Roganti filed a complaint with the Department of Labor's Occupational Safety and Health Administration in 2003, alleging that MetLife violated the Sarbanes-Oxley Act by retaliating against him for reporting employee misconduct to MetLife's management. OSHA dismissed this complaint after conducting a preliminary investigation.

In 2004, Roganti filed a second Sarbanes-Oxley complaint with OSHA, alleging additional acts of retaliation. Those claims were also dismissed. Roganti also filed a statement of claim with the National Association of Securities Dealers, seeking to arbitrate his disputes with MetLife. NASD initiated arbitration between Roganti and MetLife, and an arbitration panel awarded Roganti $2.5 million in compensatory damages in 2010.

Roganti filed a benefits claim in 2011, requesting that MetLife include the $2.5 million arbitration award in his benefits calculation under the MetLife pension plans. MetLife denied Roganti's request to recalculate benefits on the grounds he was no longer a MetLife employee when he received the award. MetLife also denied Roganti's appeal of the denial.

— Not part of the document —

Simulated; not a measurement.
{"formula": "C7H13BF3N", "space_group": "P2_1/m", "property": "orbital make-up of the electronic states", "method": {"name": "r²SCAN+rVV10, with Löwdin's projections of the states", "program": "our DFT code", "known_error": "In our tests on 61 crystals, our DFT code and VASP agreed within 0.05 eV on a centre and 1 point on a share nine times in ten, but another choice of orbitals often changes a share by 10 to 60% of itself, and typically moves a centre by 0.1 eV, or by 0.3 for an early metal's d and 0.7 for a metal's p."}, "notes": ["Our DFT code projects the states on free atoms' orbitals, made orthogonal by Löwdin's method, and our own script averages over energy, so counts and shares are approximate.", "A shell's centre is the mean energy of the middle 80% of its filled states, over all its element's atoms, and its marks are the means around their 10% and 90% points. Its count includes its share of the bonds, so a formally empty shell has one too.", "What a shell has below the lowest energy that is counted, as in the 2s bands of N, O and F, is left out, so its count can be short.", "Energies are from the valence-band top, and states are counted down to −12 eV. A shell may have gaps between its marks, so its centre is a mean and needn't be a level. Weight in a distant band can pull a mark far out, and the centre too.", "The shares of the highest filled and the lowest empty state are means over any states that are degenerate with them. Those within 0.3 eV can differ, since a flatter band nearby can outweigh that state.", "The remaining notes are on the crystal's structure and ground state.", "In a crystal of molecules, the gap in r²SCAN+rVV10 was typically 35 to 45% narrower than by G₀W₀ in our tests."], "caution": "Some of these results are doubtful; see the notes after them.", "values": {"filled_shells": {"C 2p": {"electrons_per_atom": 3.0, "centre_eV": -3.13, "lower_mark_eV": -7.4, "upper_mark_eV": -0.3}, "H 1s": {"electrons_per_atom": 0.7, "centre_eV": -3.6, "lower_mark_eV": -8.7, "upper_mark_eV": -0.4}, "B 2p": {"electrons_per_atom": 0.9, "centre_eV": -5.18, "lower_mark_eV": -7.2, "upper_mark_eV": -3.1}, "N 2p": {"electrons_per_atom": 3.3, "centre_eV": -4.57, "lower_mark_eV": -9.2, "upper_mark_eV": -0.6}, "F 2p": {"electrons_per_atom": 5.6, "centre_eV": -3.12, "lower_mark_eV": -5.9, "upper_mark_eV": -1.6}}, "shares_within_0.3_eV_of_the_valence_band_top_percent": {"C 2p": 61, "H 1s": 23, "N 2p": 10, "F 2p": 4, "B 2p": 1, "the rest": 2}, "shares_within_0.3_eV_of_the_conduction_band_bottom_percent": {"H 1s": 38, "C 2p": 19, "B 2p": 1, "N 2p": 1, "the rest": 40}, "shares_of_the_highest_filled_state_percent": {"C 2p": 60, "H 1s": 19, "N 2p": 11, "F 2p": 6, "B 2p": 1, "the rest": 2}, "shares_of_the_lowest_empty_state_percent": {"H 1s": 47, "C 2p": 11, "B 2p": 1, "the rest": 41}}, "structure": {"cell": {"a": 5.832, "b": 8.552, "c": 7.698, "beta": 95.59}, "sites": [["C", "2e", 0.0274, 0.25, 0.1166], ["C", "2e", 0.1075, 0.25, 0.3128], ["C", "2e", 0.8969, 0.25, 0.4162], ["C", "4f", 0.2482, 0.6051, 0.6334], ["C", "4f", 0.322, 0.6074, 0.8306], ["H", "2e", 0.9497, 0.25, 0.5561], ["H", "4f", 0.0856, 0.1468, 0.051], ["H", "4f", 0.1495, 0.4989, 0.6006], ["H", "4f", 0.2124, 0.1465, 0.3458], ["H", "4f", 0.2559, 0.5066, 0.8957], ["H", "4f", 0.3989, 0.6033, 0.5596], ["H", "4f", 0.5084, 0.6093, 0.8596], ["B", "2e", 0.6927, 0.25, 0.8779], ["N", "2e", 0.7693, 0.25, 0.0859], ["F", "2e", 0.4542, 0.25, 0.8539], ["F", "4f", 0.2166, 0.6159, 0.1909]], "relaxed_in": "r²SCAN+rVV10", "starting_structure": "a measured one from the Crystallography Open Database"}, "ground_state": {"method": "r²SCAN+rVV10", "program": "our DFT code", "energy_above_hull_meV_per_atom": 90, "magnetic_order": "none"}, "notes_on_the_results": {"notes": ["The rest of the states lies in shells that aren't named, such as most elements' outer s, or in no orbital, as between the atoms. At the conduction-band bottom it is so large that the named shells are a poor description.", "The remaining notes are on the crystal's structure and ground state.", "Its volume ends 11% smaller than in the measured structure from which it began. The calculation leaves out thermal and zero-point expansion."]}, "run_times": {"this_property": ["Our DFT code, r²SCAN+rVV10 single point with density of states (50 atoms, 60 k-points, 560-point k-mesh for the density of states): 52 s on 16 vCPUs (AMD EPYC)."]}}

Roganti sued, alleging that MetLife violated the Sarbanes-Oxley Act by impermissibly retaliating against him when it denied his benefits claim. His lawsuit also included an ERISA claim alleging that MetLife's benefit denial violated the terms of the pension plans. MetLife moved to dismiss the complaint.

ERISA Claim Survives Dismissal.

The court noted that Sarbanes-Oxley provides whistleblower protection to employees who provide information in investigations of securities law violations. Roganti's complaints of unethical conduct by MetLife management qualified him as a Sarbanes-Oxley whistleblower, the court said.

According to the court, “a plaintiff must exhaust certain administrative procedures” before filing a Sarbanes-Oxley claim in district court. The court determined that Roganti failed to exhaust his administrative remedies before filing his complaint and concluded that the Sarbanes-Oxley claim must be dismissed.

The court next addressed Roganti's ERISA claim, which addressed provisions of MetLife's retirement benefits plan. Roganti argued that the arbitration award compensated him for unpaid wages linked to MetLife's alleged retaliation and that the back pay award must be included in his pension benefit calculation. MetLife argued that the plan only uses compensation earned by current employees in its benefit calculation and that Roganti was not a MetLife employee when he received the $2.5 million award.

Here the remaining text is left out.